What you have to do:
According to the passage on a climate change mitigation game, how many tokens does each player get as an endowment in the experimental game described under "Game Parameters"?

Passage to read:
+ + +

2.4. Game Predictions

In the following stylized game-theoretical analysis, we assume that players have self-centered preferences and are risk-neutral. From the individual perspective, if the fellow players of a player’s own generation do not contribute, it is the best response for each player i to exert no effort either. Hence, mutual non-contribution constitutes a Nash-equilibrium. In addition, for sufficiently high values of p, each combination of players’ contributions that reaches exactly the threshold T constitutes a Nash-equilibrium as well. Considering that the contribution threshold T constitutes a focal point together with a “fair-share” contribution norm, one could expect an individual contribution of T/n. For any player i in any generation Gt, to prevent the termination of the game, contributions to the short-term pool are less costly but equally effective as efforts made toward the long-term pool. Hence, from the individual perspective, long-term contributions are dominated by short-term contributions. In other words, there are no monetary incentives to contribute to the long-term pool.
The intra-generational social optimum is as follows: From the perspective of generation Gt, the welfare is maximized if all players fully contribute to the short-term pool as σ > λ > 1.
The inter-generational social optimum is as follows: Given that generation Gt faces a subsequent generation Gt+1, investing T tokens to the long-term pool and contributing the remainder to the short-term pool is efficient if the cost of contributing to the long-term pool compared to the short-term pool T(λ − σ) is smaller than the loss in endowment nz for players of the subsequent generation Gt+1. Thus, from the inter-generational perspective, welfare is maximized if T(λ − σ) < nz.
In summary, from the own generation’s perspective, short-term contributions are optimal, but individuals have free-riding incentives. Additionally, from the perspective of all individuals, irrespective of the generation they belong to, long-term contributions at the level of T are optimal but are (more) costly for the contributing generation. Taking the simultaneous intra- and inter-generational conflicts together, the game constitutes a multi-level conflict of climate change mitigation.

2.5. Game Parameters

In our experimental game (for details, see below), there are m = 3 generations, each with n = 3 players. The game is played for a single (one-shot) contribution round in each group (although it could also be adapted as a repeated game). The endowment for each player amounts to e = 30; the contribution threshold equals to T = 45 (hence, a fair-share contribution would be 45/3 = 15 per player). The probability of losing all resources if the contributions fall short of the threshold amounts to p = 0.8. The productivity factor of the short-term pool is set to σ = 0.6, and the productivity factor of the long-term pool is set to λ = 0.4.1 These parameters imply that z must be at least 3 in order to render contributions to the long-term pool at the level of T the optimal choice from the inter-generational perspective. We therefore set z = 5.

3. Related Literature

3.1. Conflict Structure of Climate Change Mitigation

Several games have been introduced to model the conflict of climate change adaptation and mitigation, for an overview, see [20]. The collective-risk social dilemma [10] models the intra-generational conflict of climate change mitigation. In this game, players are allocated to groups, and each player receives an endowment. They must independently decide whether to contribute (0 €, 2 €, or 4 €) to a climate fund. Only if players’ joint contributions reach a predefined contribution threshold T will they be paid their non-contributed endowment. If, however, contributions fall short of the threshold, they will lose their non-contributed endowment with a certain probability p.2 Milinski et al. [10] find that contributions to climate change mitigation increase with the probability of losing resources (probability of losing resources was either p = 0.1, p = 0.5, or p = 0.9) if the threshold contribution level is not reached. A follow-up study shows that under endowment asymmetry, the contributions are proportional to the player’s endowment [21]. However, when endowment asymmetry is combined with a greater risk of losing for the “poor” players, overall contributions decrease [22]. Communication may increase the prospects of reaching the contribution threshold under endowment uncertainty because “rich” players can signal the willingness of higher contributions early on [11].

+ + +

Data:
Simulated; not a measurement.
{"formula": "RbTlTcCl6", "space_group": "P-31c", "property": "magnetic ground state among collinear orders", "method": {"name": "r²SCAN+rVV10", "program": "dft", "known_error": "On insulators without a U in our tests, it told rightly whether a magnet has a net moment or is an antiferromagnet in 124 of 135, missed measured ordered moments by 0.4 μB on average, and gave an order to 9 of 22 that really have none. Its competing phases and elements may have used any of our builds. Put on one zero, their energies agreed within 0.13 meV per atom in nine of ten, but about one magnetic run in fifty ended in another state."}, "notes": ["The moments are spins alone, and a site's is that within a sphere whose radius is about 0.4 of its atom's shortest bond. That holds only a third to three quarters of a 4d or 5d ion's spin.", "The values with spin–orbit coupling rest on a further run, with no atom moved and the spins started along c. All the others leave it out.", "Without a U, the gap in r²SCAN+rVV10 of a compound with moments on an open d shell can be several times too narrow."], "caution": "Some of these results are doubtful; see the notes after them.", "structure": {"cell": {"a": 7.716, "c": 10.48}, "sites": [["Rb", "2c", "1/3", "2/3", 0.25], ["Tl", "2b", 0, 0, 0], ["Tc", "2d", "2/3", "1/3", 0.25], ["Cl", "12i", 0.0869, 0.4125, 0.6201]], "relaxed_in": "r²SCAN+rVV10", "starting_structure": "a calculated one from the Alexandria database"}, "values": {"magnetic_order": "antiferromagnetic", "kind_of_order_is_decided_in_this_method": true, "net_moment_μB_per_formula_unit": 0.0, "site_moments_μB": {"Tc": [2.05, -2.05], "Cl": [0.04, -0.04]}, "with_spin_orbit": {"sizes_of_spin_moments_μB": {"Tc": 2.04}}, "without_it_on_the_same_k_points": {"sizes_of_spin_moments_μB": {"Tc": 2.05}}, "list_of_orders": [{"order": "the ground state's order (spins opposed in all of the Tc–Tc pairs at 6.88 Å)", "energy_meV_per_magnetic_atom": -5.3}, {"order": "spins opposed in 2/3 of the Tc–Tc pairs at 6.88 Å", "energy_meV_per_magnetic_atom": -4.0}, {"order": "spins opposed in half of the Tc–Tc pairs at 6.88 Å", "energy_meV_per_magnetic_atom": -3.5}, {"order": "spins opposed in 1/3 of the Tc–Tc pairs at 6.88 Å", "energy_meV_per_magnetic_atom": -3.0}, {"order": "parallel spins", "energy_meV_per_magnetic_atom": 0}]}, "ground_state": {"method": "r²SCAN+rVV10", "program": "dft", "energy_above_hull_meV_per_atom": 105}, "notes_on_the_results": {"notes": ["By their coarse meshes of k-points, the list's energies can be several meV off.", "Spins are opposed in all of the Tc–Tc pairs at 6.88 Å and in none at 7.72 Å. The spins form alternating (001) layers, 5.2 Å apart. With its spins parallel, the net moment is 3.00 μB per formula unit, which counts the spin outside the spheres too.", "This is the lowest state found from nine collinear starts. The list's distances and energies, per Tc, are from rougher runs with fewer k-points, on the structure relaxed from parallel spins. With the two compared states relaxed and with the full k-points, this state lies 5.3 meV per Tc below parallel spins. The list leaves out the state without moments, which lies at +1567."]}}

+ + +

Answer for this exercise:
30